List all the IP addresses, both IPv6 and IPv4, that appear in the boundary node roadmap text below.

[TEXT SHOWN]

Boundary Node Roadmap

Hello everyone,

It’s time for another update from the boundary nodes team. With the new roadmap, boundary nodes have their own milestone: “SOLENOID.” This milestone encompasses the new boundary node architecture and its building blocks. Here’s where we stand today:

Progress:

First API Boundary Node Incoming

Most aspects of the API boundary nodes are complete. ic-boundary has been running in production for over six months, there are enough nodes with IPv4 connectivity, and the integration into the NNS and guestOS is finished. We just have some final touches left and are awaiting the final green light from the security review.

Once approved, we will propose adding firewall rules to allow metric and log scraping, followed by a proposal to deploy the first node. We aim to complete this in June, so keep an eye out for the proposal and be ready to vote!

Discovery Library

We are finalizing the implementation of the discovery library and gradually integrating it into agent-rs. This library is crucial for all IC-native clients that need to communicate directly with the API boundary nodes. For example, the HTTP gateway will be a key user of this library.

ic-gateway

We have made significant progress on the HTTP gateway core service. After some testing, we plan to integrate it into the current boundary nodes to “battle-test” it and gather insights just as we did with ic-boundary. Gradually, we will transition to the new HTTP gateways and retire the existing boundary nodes.

We will continue to keep you updated on our progress. We look forward to your feedback and are here to address any questions you may have!

8 Likes

Crossposting for completeness :slight_smile: :

3 Likes

We are thrilled to announce that the decentralization steps within the SOLENOID milestone are making steady progress. With the adoption of the proposal 130337, the first two API boundary nodes (API BNs) came up live under the management of the NNS and became an integral part of the protocol. Now for the first time ever, IC clients can route their API canister calls directly through these nodes.

While this marks the first big step of the SOLENOID milestone, we are still in the early stages. Below we explain how one can discover the API BNs and send http requests through them.

How can I discover existing API Boundary Nodes?

As API BNs are now part of the IC, they are marked in the registry canister and are also exposed in the system state tree. The following example in Rust allows to fetch all existing API boundary nodes:

/ic$ cargo run --bin fetch_api_bns ic0.app

API Boundary Nodes in the State Tree: [
    ApiBoundaryNode {
        domain: "br1-dll01.aviatelabs.co",
        ipv6_address: "2001:920:401a:1710:6801:94ff:fe18:6b54",
        ipv4_address: Some(
            "213.246.205.106",
        ),
    },
    ApiBoundaryNode {
        domain: "bc1-dll02.blockchaindevlabs.com",
        ipv6_address: "2001:438:8000:1d:6801:c1ff:feac:bc9",
        ipv4_address: Some(
            "208.184.66.5",
        ),
    },
]

Internally a read state call to https://ic0.app/api/v2/subnet/subnet_id/read_state is made asking for the path /api_boundary_nodes in the state tree. All API BNs with their domain names, IPv6 addresses and optional IPv4 addresses are listed under this path.

[/TEXT SHOWN]
[DATA SHOWN]

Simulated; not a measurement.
{"formula": "HgCr2Se4", "space_group": "Fd-3m", "property": "the elastic constants, and the bulk, shear and Young's moduli, in a hybrid", "method": {"name": "small strains in a hybrid, starting from the crystal as relaxed in PBE0", "program": "dft", "run_in": "PBE0", "as_run": ["The DFT code strained the relaxed crystal in PBE0. Its stresses aren't corrected for its coarse k-mesh, since r²SCAN may not hold this insulator's state."], "in_general": "The crystal is strained slightly along each independent direction, in the hybrid that relaxed it and its own magnetic order. Each cell's atoms are relaxed on a coarse k-mesh, and r²SCAN's change of stress on a fine one corrects for that, except in a magnetic or correlated insulator, or where a strain nearly closes r²SCAN's gap. The moduli are Hill's means at 0 K. The DFT code relaxes the crystal and each strained cell's atoms, and gives the stresses. Our own scripts combine them and fit the constants."}, "notes": ["The DFT code strained the relaxed crystal in PBE0. Its stresses aren't corrected for its coarse k-mesh, since r²SCAN may not hold this insulator's state."], "values": {"bulk_modulus_in_GPa": 73, "shear_modulus_in_GPa": 30, "Young's_modulus_in_GPa": 79}, "structure": {"origin_choice": 2, "cell": {"a": 10.82}, "sites": [["Hg", "8a", 0.125, 0.125, 0.125], ["Cr", "16d", 0.5, 0.5, 0.5], ["Se", "32e", 0.2654, 0.2654, 0.2654]], "relaxed_in": "PBE0", "starting_structure": "a calculated one from the Materials Project"}, "notes_on_the_results": {"notes": ["Elastic constants in GPa (atoms relaxed under strains of about 1%): C₁₁ = 100, C₁₂ = 59.6, C₄₄ = 38.9.", "A polycrystal, by Hill's mean: bulk modulus 73.2 GPa, shear modulus 30.0 GPa, Young's modulus 79.3 GPa, Poisson's ratio 0.32."]}, "run_times": {"this_calculation": ["PBE0 relaxation in a fixed cell for the elastic constants, 3 runs (14 atoms, 4×4×4 k-mesh, spin-polarised): from 39 s (1 step) to 3.8 min (3 steps) on 32 vCPUs, summing to 6.9 min."]}}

[/DATA SHOWN]

RESULT FOR THIS EXERCISE >>
2001:920:401a:1710:6801:94ff:fe18:6b54
213.246.205.106
2001:438:8000:1d:6801:c1ff:feac:bc9
208.184.66.5